To: Maurice Winn who wrote (2685)1/30/1999 2:42:00 AM
From: elmatador  Read Replies (3) | Respond to of 5390
 
It is the propagation, Maurice! I haven't come back to that issue yet because it is complex for someone who doesn't have a background in microwave. (Moreover I'm not retired yet.)

Let me write under the assumption that you don't know microwaves. If you know, please, correct me.
Maurice, electromagnetic waves tend to travel straight the higher the frequency. GSM 900MHz spreads around. Light, the visible part of spectrum travels in straight path. What this has to do with the towers, foundations and soil becomes clear later.

As the frequency goes higher, you get more bandwidth so you get more information transported over the radio medium. But you pay a price. As the freq. goes higher they start behaving like visible light, they suffer absorption, refraction, reflection. Radio signals are faster attenuated as they travel in the free space.

In short a higher freq. gets useless with shorter distance to the transmitter. At lower frequency a radio signal goes further. WLL DECT, the one I implemented, operates at 1.8GHz. At this freq. you have to space your base stations with short distance between one another. So you have to construct more towers to cover a given area.

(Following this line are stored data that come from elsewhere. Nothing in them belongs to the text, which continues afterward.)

Estimates, from a fitted model

Columns: ML-estimated volume per atom [Å³]; ML-estimated formation enthalpy [eV per atom]; ML-estimated Debye temperature θ_D [K]
Ba₂OSe: 28.5 -2.6 190
BaErF₅: 14.67 -4.3 300
trigonal Co₂Ge₀.₅Si₀.₅ (space group P3̄m1): 11.27 -0.31 450
As₇Nb₉Ni: 16.75 -0.64 390
orthorhombic Br₅C₂H₆TaTe (space group Cmc2₁): 19.55 -0.50 150
Cl₄MnO₁₂: 14.84 -0.25 240
F₂Fe₂OSe₂Sr₂: 17.34 -2.3 270
ClCo₂O₂₅Tc₆V: 15.27 -1.5 300
Al₁₆Pd₃Ta₄: 15.97 -0.43 390
Sb₃Tm₄: 26.5 -1.1 220
O₃PdRbSm: 16.02 -2.2 340
FeIn: 17.48 0.02 280
LiPdScSn: 16.80 -0.9 340
N₇Sn₃: 11.04 0.26 580
CaSe4Yb2: 26.3 -2.0 210
F₅H₄Na: 10.64 -2.0 300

Since WLL only make economic sense in a high density users' area, this areas usually do not have -in Asia- a lot of room to construct towers. So we decided to erect masts. Not the guyed type but self-standing masts. The foundation for these masts have to be very big because of the whole weight of the mast and the base station have to be dispersed over a wide area. We needed that wider area because the soil bearing capacity is very low 0.5 Kg per square inch. More civil works means more costs. More wider area means a limitation on the sites you can choose. Further, this was the tropics the tree coverage is high. So we have to construct these masts to clear the tree coverage adding to the problem above.

WLL roots are its problems. WLL is a technology used in cordless PABX's. You give a WLL handy for the people roam around you office, your warehouse or construction site. Someone have the 'brillant' idea of using WLL as a replacement to the copper local loop, in Chechenya, Brazil and Thailand. But it dind't work. Because it requires too much engineering and too much infrastructure. I don't trust ny technology -and I don't mean telecoms only- that is too 'mass' intensive.

Now if you say that one day GSM will hit the wall, and run out of carrying capacity and there is a new technology that solves the problem I agree with you. But do not call it WLL. WLL, MMDS and LMDS have no future and will never take off.

But be careful. Engineers have this nasty -for investors- mania of always extracting more out of what they already have. Remember copper. Fiber to the home didn't take off because we can extract more bandwidth out of existing copper with clever components and algorithms. Now if they did this with copper imagine what they can do with a chunk of the spectrum!

Moreover, these GSM infrastructure guys are charging high prices for the stuff they sell that there is room for fighting a price war against new entrants -Ionica, CT2 and PHS- that is not negligible.

Now that are at it I go to the end: The soil of a region seating on a sedimentary basin is usually softer. It consists of sediments deposited by water running down the mountain slopes. You have volcanoes in Kiwi land. All that material runing down the slopes is deposited in the plains below near the sea. Ask some geological survey guys what is the soil's bearing capacity is these areas.